Re: RichMapPartitionFunction - problems with collect

Hi Sergio,

sorry for the late reply. I figured out your problem. The reason why you
see apparently inconsistent results is that you execute your job multiple
times. Each collect call triggers an eager execution of your Flink job.
Since the intermediate results are not stored the whole topology has to be
re-executed for every collect call. Since the input split assignment of
your libSVM file happens lazily, it can happen that the different sub tasks
get different splits of the input file assigned. Therefore, it happens that
you see different lengths for different features of the same partition.

If you replace the last 6 lines of your program with:

transposed.filter(_._1._1 == (nFeatures - 1)).map(t => t._1 ->
t._2.size).reduceGroup(_.mkString(",")).output(new
PrintingOutputFormat())
val b = transposed.filter(_._1._1 == 10).map(t => t._1 ->
t._2.size).reduceGroup(_.mkString(",")).output(new
PrintingOutputFormat())
val c = transposed.filter(_._1._1 == 12).map(t => t._1 ->
t._2.size).reduceGroup(_.mkString(",")).output(new
PrintingOutputFormat())

env.execute()

you should see the correct results. If you need a deterministic input split
assignment to the different sources, then you would have to implement your
own InputFormat which returns a special InputSplitAssigner which does the
deterministic input split assignment. Or simply try to avoid collect, count
and print which trigger the eager execution of a Flink job.

Cheers,
Till

On Wed, Apr 13, 2016 at 5:47 PM, Sergio Ramírez <[hidden email]>
wrote:

> Hello again:
>
> Any news about this problem with enriched MapPartition function?
>
> Thank you
>
>
> On 06/04/16 17:01, Sergio Ramírez wrote:
>
>> Hello,
>>
>> Ok, please find enclosed the test code and the input data.
>>
>> Cheers
>>
>> On 31/03/16 10:07, Till Rohrmann wrote:
>>
>>> Hi Sergio,
>>>
>>> could you please provide a complete example (including input data) to
>>> reproduce your problem. It is hard to tell what's going wrong when one
>>> only
>>> sees a fraction of the program.
>>>
>>> Cheers,
>>> Till
>>>
>>> On Tue, Mar 29, 2016 at 5:58 PM, Sergio Ramírez <[hidden email]>
>>> wrote:
>>>
>>> Hi again,
>>>>
>>>> I've not been able to solve the problem with the instruction you gave
>>>> me.

• What needs to be done: According to the forum reply on RichMapPartitionFunction, why must the whole topology be re-executed for every collect call?

• Data records:
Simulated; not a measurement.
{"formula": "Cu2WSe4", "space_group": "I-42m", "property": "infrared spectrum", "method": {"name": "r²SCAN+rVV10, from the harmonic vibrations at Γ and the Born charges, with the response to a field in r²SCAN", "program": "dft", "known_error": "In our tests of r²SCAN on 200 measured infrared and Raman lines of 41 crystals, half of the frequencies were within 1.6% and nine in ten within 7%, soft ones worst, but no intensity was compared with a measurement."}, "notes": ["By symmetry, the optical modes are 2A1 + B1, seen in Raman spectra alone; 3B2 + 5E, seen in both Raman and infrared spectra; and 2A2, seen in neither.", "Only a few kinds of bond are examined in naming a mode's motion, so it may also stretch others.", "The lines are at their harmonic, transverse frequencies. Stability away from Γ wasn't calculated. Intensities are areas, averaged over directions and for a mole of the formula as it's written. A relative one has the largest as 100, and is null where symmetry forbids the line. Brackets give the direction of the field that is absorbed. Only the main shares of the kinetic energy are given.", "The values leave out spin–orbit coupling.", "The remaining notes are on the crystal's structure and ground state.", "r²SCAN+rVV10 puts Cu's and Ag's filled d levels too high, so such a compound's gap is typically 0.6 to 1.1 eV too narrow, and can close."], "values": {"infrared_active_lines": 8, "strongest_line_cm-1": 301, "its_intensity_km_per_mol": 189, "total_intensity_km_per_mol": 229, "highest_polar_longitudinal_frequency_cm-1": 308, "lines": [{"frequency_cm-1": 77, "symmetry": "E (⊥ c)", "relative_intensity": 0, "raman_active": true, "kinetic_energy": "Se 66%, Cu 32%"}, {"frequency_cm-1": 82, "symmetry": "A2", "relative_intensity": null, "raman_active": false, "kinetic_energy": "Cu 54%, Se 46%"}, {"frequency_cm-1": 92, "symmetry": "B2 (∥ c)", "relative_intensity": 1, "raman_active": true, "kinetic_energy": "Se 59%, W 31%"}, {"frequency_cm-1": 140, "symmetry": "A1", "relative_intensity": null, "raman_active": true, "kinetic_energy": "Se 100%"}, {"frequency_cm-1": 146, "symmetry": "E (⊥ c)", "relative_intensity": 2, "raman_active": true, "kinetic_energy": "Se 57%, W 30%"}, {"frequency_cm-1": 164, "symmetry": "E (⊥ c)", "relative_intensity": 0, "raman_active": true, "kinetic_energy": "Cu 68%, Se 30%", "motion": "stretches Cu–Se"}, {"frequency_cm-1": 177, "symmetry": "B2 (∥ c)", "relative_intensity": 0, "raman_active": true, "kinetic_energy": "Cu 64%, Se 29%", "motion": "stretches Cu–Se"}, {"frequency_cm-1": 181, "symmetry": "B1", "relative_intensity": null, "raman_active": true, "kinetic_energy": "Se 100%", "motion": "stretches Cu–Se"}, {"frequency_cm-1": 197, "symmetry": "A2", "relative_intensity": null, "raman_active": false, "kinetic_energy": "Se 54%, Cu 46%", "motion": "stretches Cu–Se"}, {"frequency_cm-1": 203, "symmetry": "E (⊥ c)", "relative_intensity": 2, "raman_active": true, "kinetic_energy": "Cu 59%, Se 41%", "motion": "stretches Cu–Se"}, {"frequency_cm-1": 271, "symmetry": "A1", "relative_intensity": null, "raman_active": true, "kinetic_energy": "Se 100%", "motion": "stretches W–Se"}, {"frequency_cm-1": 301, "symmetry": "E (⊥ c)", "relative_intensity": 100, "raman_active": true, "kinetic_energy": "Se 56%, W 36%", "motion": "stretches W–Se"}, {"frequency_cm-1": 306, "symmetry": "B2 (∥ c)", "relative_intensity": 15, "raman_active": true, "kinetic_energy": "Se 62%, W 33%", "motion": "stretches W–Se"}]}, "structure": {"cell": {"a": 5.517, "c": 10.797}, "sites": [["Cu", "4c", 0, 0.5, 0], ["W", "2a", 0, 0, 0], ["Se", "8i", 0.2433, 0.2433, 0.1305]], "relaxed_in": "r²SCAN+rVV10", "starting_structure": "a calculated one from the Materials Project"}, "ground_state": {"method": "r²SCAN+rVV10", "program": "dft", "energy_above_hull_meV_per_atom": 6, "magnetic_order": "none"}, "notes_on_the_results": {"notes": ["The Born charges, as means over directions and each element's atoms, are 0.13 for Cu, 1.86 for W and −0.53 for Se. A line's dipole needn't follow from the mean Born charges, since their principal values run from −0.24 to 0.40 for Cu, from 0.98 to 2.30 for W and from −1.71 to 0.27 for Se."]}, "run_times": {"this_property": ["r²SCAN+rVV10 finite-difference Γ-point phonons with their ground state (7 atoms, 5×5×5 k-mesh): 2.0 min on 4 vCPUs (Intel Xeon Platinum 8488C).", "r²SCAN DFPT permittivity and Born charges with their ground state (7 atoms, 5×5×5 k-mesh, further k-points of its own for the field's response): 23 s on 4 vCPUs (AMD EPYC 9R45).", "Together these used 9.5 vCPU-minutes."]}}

==

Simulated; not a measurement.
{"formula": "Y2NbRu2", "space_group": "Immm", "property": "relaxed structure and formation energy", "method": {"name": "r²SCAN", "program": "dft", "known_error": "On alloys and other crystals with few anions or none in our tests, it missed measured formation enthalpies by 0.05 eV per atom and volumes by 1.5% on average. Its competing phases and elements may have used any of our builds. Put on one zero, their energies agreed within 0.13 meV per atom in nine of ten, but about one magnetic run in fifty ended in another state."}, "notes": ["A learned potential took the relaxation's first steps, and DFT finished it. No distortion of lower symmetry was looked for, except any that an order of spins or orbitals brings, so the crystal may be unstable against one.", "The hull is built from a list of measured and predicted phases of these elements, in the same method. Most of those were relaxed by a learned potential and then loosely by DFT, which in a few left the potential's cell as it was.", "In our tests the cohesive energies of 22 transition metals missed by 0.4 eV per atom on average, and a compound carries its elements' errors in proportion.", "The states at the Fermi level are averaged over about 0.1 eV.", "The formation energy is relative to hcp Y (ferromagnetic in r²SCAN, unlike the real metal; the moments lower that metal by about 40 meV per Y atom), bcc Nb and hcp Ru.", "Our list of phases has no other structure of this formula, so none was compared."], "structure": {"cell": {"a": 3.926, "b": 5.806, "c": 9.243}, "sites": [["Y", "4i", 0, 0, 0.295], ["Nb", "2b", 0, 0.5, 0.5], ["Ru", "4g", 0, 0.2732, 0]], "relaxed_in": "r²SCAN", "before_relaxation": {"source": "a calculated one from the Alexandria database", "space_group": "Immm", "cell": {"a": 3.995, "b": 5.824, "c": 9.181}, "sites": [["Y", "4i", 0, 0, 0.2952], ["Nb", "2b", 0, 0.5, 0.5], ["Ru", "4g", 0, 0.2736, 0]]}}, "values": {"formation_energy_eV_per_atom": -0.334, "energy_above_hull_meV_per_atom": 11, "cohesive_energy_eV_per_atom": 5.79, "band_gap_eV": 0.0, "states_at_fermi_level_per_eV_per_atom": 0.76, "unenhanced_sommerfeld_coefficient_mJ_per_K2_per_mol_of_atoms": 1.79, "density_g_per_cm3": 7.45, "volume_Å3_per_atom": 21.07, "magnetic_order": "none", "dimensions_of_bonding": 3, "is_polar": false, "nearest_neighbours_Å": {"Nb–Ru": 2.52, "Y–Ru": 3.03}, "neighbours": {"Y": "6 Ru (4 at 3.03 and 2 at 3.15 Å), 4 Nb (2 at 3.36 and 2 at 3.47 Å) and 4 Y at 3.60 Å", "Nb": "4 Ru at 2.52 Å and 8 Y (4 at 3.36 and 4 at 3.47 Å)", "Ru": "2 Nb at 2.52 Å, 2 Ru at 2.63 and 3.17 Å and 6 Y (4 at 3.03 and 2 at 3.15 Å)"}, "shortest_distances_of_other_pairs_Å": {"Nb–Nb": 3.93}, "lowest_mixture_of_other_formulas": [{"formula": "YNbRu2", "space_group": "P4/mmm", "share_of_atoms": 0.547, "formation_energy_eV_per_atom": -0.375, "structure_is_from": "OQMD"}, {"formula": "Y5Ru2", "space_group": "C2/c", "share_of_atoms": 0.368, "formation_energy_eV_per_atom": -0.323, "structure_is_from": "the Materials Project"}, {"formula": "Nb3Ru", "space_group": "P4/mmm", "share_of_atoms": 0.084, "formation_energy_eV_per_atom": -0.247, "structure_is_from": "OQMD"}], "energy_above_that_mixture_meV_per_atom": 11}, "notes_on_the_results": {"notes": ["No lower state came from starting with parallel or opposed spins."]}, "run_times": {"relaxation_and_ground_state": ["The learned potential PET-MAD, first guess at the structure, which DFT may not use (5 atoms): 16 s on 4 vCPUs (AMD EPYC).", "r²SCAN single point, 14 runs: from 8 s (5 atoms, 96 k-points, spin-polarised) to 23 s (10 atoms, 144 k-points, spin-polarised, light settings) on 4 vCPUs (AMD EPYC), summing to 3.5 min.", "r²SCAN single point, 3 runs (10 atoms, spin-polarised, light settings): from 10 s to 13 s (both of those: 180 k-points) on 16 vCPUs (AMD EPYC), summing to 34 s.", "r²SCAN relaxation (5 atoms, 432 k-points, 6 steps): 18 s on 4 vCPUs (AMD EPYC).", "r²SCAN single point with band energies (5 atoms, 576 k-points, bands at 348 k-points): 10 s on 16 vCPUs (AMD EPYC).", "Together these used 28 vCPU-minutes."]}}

• Completed task: Because the intermediate results are not stored.